Sunday, July 13, 2008   2:06 PM
results for semester one, 1st year at univeristy.i thought i wouldnt be able to manage a distinction, let alone a high distinction. the following results were unreal. even, i couldnt believe it was so easy to score for the semester. the results were based as a percentage of the whole entire semester, taking into account the tests, projects and the final examination. they didnt release the final marks for the examination but i knew i screwed up on a few papers. the end result, unbelievable.
accounting 100 81 high distinction
economics 100 76 distinction
legal framework 100 71 distinction
marketing 100 71 distinction
marketing really did take me by surprise. the project was really on a low mark, while everyone else scored a better than us. we only managed a 63 % for the marketing group project while i had myself a 70% on the individual assignment. the examination probably i would assume to be a 65%. but a 71% overall, now that is unexpected.

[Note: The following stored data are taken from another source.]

First-principles data

Compound, Space group, Case, Method, Remark, Result
BaPbTi2O6, "P4/mmm, No. 123", -1.5% (001) biaxial strain, SevenNet-0 (machine-learned potential), -, E_strain 5.656 meV atom⁻¹; mean in-plane stress (negative in compression) -4.831 GPa
WFeCo2P2, Pmc21, -1.5% biaxial strain in the (001) plane, PBE, doubtful, E_strain 6.166 meV atom⁻¹
Hf4Sn2SiGeO16, P-4m2, -2% uniaxial strain along [100], PET-OMAD-S (machine-learned potential), "doubtful: the cells may differ in a second way, such as a distortion that only some of them made, so their differences needn't come from the stated change", E_strain 2.778 meV atom⁻¹; tension-positive uniaxial stress -4.857 GPa
ordered In0.875Al0.125As, "Pmm2, No. 25", +4.5% biaxial (001) strain at constant perpendicular cell length, PBEsol, -, E_strain 39.08 meV atom⁻¹; mean in-plane stress (negative in compression) 4.607 GPa
hafnon (HfSiO4), -, "+3.38% shear, axes [100] and [001]", PBE, -, E_strain 4.155 meV atom⁻¹; shear stress 3.546 GPa
In4Al2P3Sb3, "P3m1, No. 156", +2.25% axial strain along [0001] at fixed cross-section, MACE-MPA-0 (machine-learned potential), -, E_strain 4.032 meV atom⁻¹; tension-positive uniaxial stress 1.920 GPa
PbSnSeTe, "P4/mmm, No. 123", -2% (001) biaxial strain, vdW-DF2, -, E_strain 9.055 meV atom⁻¹; mean in-plane stress (negative in compression) -2.139 GPa
Sn3PO4F3, "R3, No. 146", +1.6% axial strain along [1-100] at fixed cross-section, MACE-MPA-0 (machine-learned potential), -, E_strain 0.451 meV atom⁻¹; tension-positive uniaxial stress 0.480 GPa
ordered Hf0.25Ti0.75O2, "Cm, No. 8", +2.4% biaxial (010) strain at constant perpendicular cell length, PBEsol, doubtful, E_strain 17.31 meV atom⁻¹
ordered MoSe0.25Te1.75, "P3m1, No. 156", +1.5% (0001) biaxial strain, LDA, -, E_strain 5.693 meV atom⁻¹; mean in-plane stress (negative in compression) 2.475 GPa
niningerite (MgS), -, -1% uniaxial deformation along [001], SevenNet-l3i5 (machine-learned potential), -, E_strain 0.559 meV atom⁻¹; tension-positive uniaxial stress -1.014 GPa
SiSn, Imm2, "+2.4% biaxial strain in the (001) plane, other dimensions held", PBEsol, -, E_strain 12.00 meV atom⁻¹; mean in-plane stress (negative in compression) 3.014 GPa
Mg4SnSiO8, "P3m1, No. 156", +1% uniaxial deformation along [0001], MACE-MPA-0 (machine-learned potential), -, E_strain 0.890 meV atom⁻¹; tension-positive uniaxial stress 2.438 GPa
InGaAl2P4, Pm, +1.5% uniaxial strain along [010], GFN1-xTB (tight binding), -, E_strain 1.455 meV atom⁻¹; tension-positive uniaxial stress 1.360 GPa
MnNiZn2Te4, "Pmm2, No. 25", -2% (001) biaxial strain, PET-OMat-S (machine-learned potential), -, E_strain 2.561 meV atom⁻¹; mean in-plane stress (negative in compression) -0.744 GPa
HfCl4, "P2/c, No. 13", -3% uniaxial deformation along [001], PBE+D3(BJ), -, E_strain 2.954 meV atom⁻¹; tension-positive uniaxial stress -1.043 GPa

the other one that was surprising was accounting. we almost failed the group business project. a 15/25 while everyone else managed a good mark such as a 17-20 range. we were really disappointed in the marking process and the fact that our business project was only labelled as satisfactory. it was a hefty 40% of that mark that we had risk, pulling our overalls down. the examination on the other hand was either really easy as most who did accounting before in year 11/ 12 or was easy to make up for the strict marking in the project wise.
i ought to be proud of myself. my parents were and my friends are jealous of the results that i get, but yet, i dont even feel a tinge of happiness. i dont know why. it's just results we're mulling over, why the stress about how well you do or not? all that matters is the personal achievement of that person. in my case, i did it and i should be happy about it, but why ain't i feeling any of it? what i have felt for the last few years of study is that i have worked so hard just to make everyone happy but not myself.
when i was young, i desired the attention as the middle child. i have strived so hard to make my parents proud of me and my sisters jealous but in the end i was beat to it. my parents were never as proud of me as compared to my elder sister. if it wasnt for studying, i could have been neglected and left aside, forgotten of my true potential. in the last couple of years, i studied hard for an accpetance into an university, i studied hard so that my parents wouldnt worry about how i would cope in a new study environment, i studied hard for everyone else but me.
next semester it'll be the same and the next few years to come.
i have to learn to work for myself and not for any one else.
i need to take credit for my work and accept the fruits of my labour and,
unless i start to understand that my results are the personal achievement
of my hard work and effort,
i would never understand the true beauty of working hard for myself.